From: Eric Sandeen <sandeen@sandeen.net>
To: Dave Chinner <david@fromorbit.com>, xfs@oss.sgi.com
Subject: Re: [PATCH 2/2] repair: don't grind CPUs with large extent lists
Date: Thu, 08 May 2014 22:01:37 -0500 [thread overview]
Message-ID: <536C4511.3050201@sandeen.net> (raw)
In-Reply-To: <1399598222-4349-3-git-send-email-david@fromorbit.com>
On 5/8/14, 8:17 PM, Dave Chinner wrote:
> From: Dave Chinner <dchinner@redhat.com>
>
> When repairing a large filesystem with fragemented files, xfs_repair
> can grind to a halt burning multiple CPUs in blkmap_set_ext().
> blkmap_set_ext() inserts extents into the blockmap for the inode
> fork and it keeps them in order, even if the inserts are not done in
> order.
>
> The ordered insert is highly inefficient - it starts at the first
> extent, and simple walks the array to find the insertion point. i.e.
> it is an O(n) operation.
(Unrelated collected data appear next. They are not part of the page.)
First-principles data

r²SCAN predicts that LiAg2Al (Fm-3m) has a calculated Eg of 0.00 eV.
PBE predicts that Cd3PSb (Cmme) has an enthalpy of formation of 0.10 eV per atom.
PBE gives Ru (Fm-3m) a density of electronic states g(E) within roughly 0.2 eV on either side of the Fermi level of 1.051 states/eV per atom and a mean Fermi speed of 6.956 10⁵ m/s.
SevenNet-0+D3(BJ) (machine-learned potential) predicts that zinc-blende gallium(III) antimonide has a V/N of 28.8 Å^3/atom.
vdW-DF-cx gives hexagonal boron nitride a calculated Eg of 3.47 eV. When it is measured, the band gap is 6.4 eV (hexagonal, approximate).
PBE gives Ba2TiSnO6 (Fm-3m) an enthalpy of formation of -2.64 eV per atom.
HSE06 predicts that In3P2As (Imm2) (uniaxial ε_[100] = +4.5%, ε⊥ = 0) has a calculated Eg of 0.49 eV.
PET-OMAD-S+D3(BJ) (machine-learned potential) predicts that calcium difluoride (P42/mnm) (at 2.5 GPa) (remark: without LO-TO splitting) has a highest-frequency Γ mode without LO–TO splitting of 461 1/cm. Experiment gives CaF2 (fluorite, Fm-3m) at ambient pressure a highest zone-centre phonon of 320 cm⁻¹ (Raman spectroscopy).
PBE gives Hf2ZrTiO8 (P2) (+1.6% uniaxial strain along [001], other dimensions held) (remark: doubtful) a reciprocal of the direction-averaged inverse hole effective mass of 3.228 m_e.
LDA gives In2GaAlO6 (P-6m2) a V/N of 10.9 Å^3/atom.
PBEsol gives ZnMnTe2 (Pmmm) (biaxially strained by +0.75% in the (010) plane) a unit-cell parameter a of 3.996 Å, a lattice parameter b of 3.960 Å, a unit-cell edge length c of 5.715 Å, a calculated density of 6.895 g/cm3, an average nearest-neighbour interatomic distance of 2.813 Å and a shortest Zn–X distance (X in the first shell) of 2.813 Å.
r2SCAN0 predicts that LuAlTa2O8 (P2) has a calculated Eg of 6.42 eV.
Calculated properties

Compound, Symmetry, Functional, DOS(EF) [states/eV per atom]
VTaMoC₃, "P3m1, #156", GGA-PBE, 0.519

When we have a fragemented file with a
> large number of extents, the cost of the entire mapping operation
> is rather costly.
>
> The thing is, we are doing the insertion from an *ordered btree
> scan* which is inserting the extents in ascending offset order.
> IOWs, we are always inserting the extent at the end of the array
> after searching the entire array. i.e. the mapping operation cost is
> O(N^2).
>
> Fix this simply by reversing the order of the insert slot search.
> Start at the end of the blockmap array when we do almost all
> insertions, which brings the overhead of each insertion down to O(1)
> complexity. This, in turn, results in the overall map building
> operation being reduced to an O(N) operation, and so performance
> degrades linearly with increasing extent counts rather than
> exponentially.
>
> The result is that the test filesystem (27TB, 30M inodes, at ENOSPC)
> takes 5m10s to *fully repair* on my test system, rather that getting
> 15 (of 60) AGs into phase three and sitting there burning 3-4 CPUs
> making no progress for over half an hour.
Did the blkmap_grow() changes sneak in here accidentally?
> Signed-off-by: Dave Chinner <dchinner@redhat.com>
> ---
> repair/bmap.c | 36 ++++++++++++++++++++++++++++--------
> 1 file changed, 28 insertions(+), 8 deletions(-)
>
> diff --git a/repair/bmap.c b/repair/bmap.c
> index 14161cb..1e913c5 100644
> --- a/repair/bmap.c
> +++ b/repair/bmap.c
> @@ -260,7 +260,15 @@ blkmap_grow(
> {
> pthread_key_t key = dblkmap_key;
> blkmap_t *new_blkmap;
> - int new_naexts = blkmap->naexts + 4;
> + int new_naexts;
> +
> + /* reduce the number of reallocations for large files */
> + if (blkmap->naexts < 1000)
> + new_naexts = blkmap->naexts + 4;
> + else if (blkmap->naexts < 10000)
> + new_naexts = blkmap->naexts + 100;
> + else
> + new_naexts = blkmap->naexts + 1000;
>
> if (pthread_getspecific(key) != blkmap) {
> key = ablkmap_key;
> @@ -308,7 +316,7 @@ blkmap_set_ext(
> xfs_dfilblks_t c)
> {
> blkmap_t *blkmap = *blkmapp;
> - xfs_extnum_t i;
> + xfs_extnum_t i = 0;
I wonder if rather than initializing i here...
>
> if (blkmap->nexts == blkmap->naexts) {
> blkmap = blkmap_grow(blkmap);
> @@ -318,15 +326,27 @@ blkmap_set_ext(
> }
>
> ASSERT(blkmap->nexts < blkmap->naexts);
> - for (i = 0; i < blkmap->nexts; i++) {
> - if (blkmap->exts[i].startoff > o) {
> - memmove(blkmap->exts + i + 1,
> - blkmap->exts + i,
> - sizeof(bmap_ext_t) * (blkmap->nexts - i));
> +
> + if (blkmap->nexts == 0)
... setting i = 0 here would be a bit more explicit & clear?
> + goto insert;
> +
> + /*
> + * Do a reverse order search as the most common insertion during
> + * a bmapbt scan is at the end of the map. Use "plus 1" indexing
> + * for the loop counter so when we break out we are at the correct index
> + * for insertion.
> + */
perhaps say why it's most common at the end?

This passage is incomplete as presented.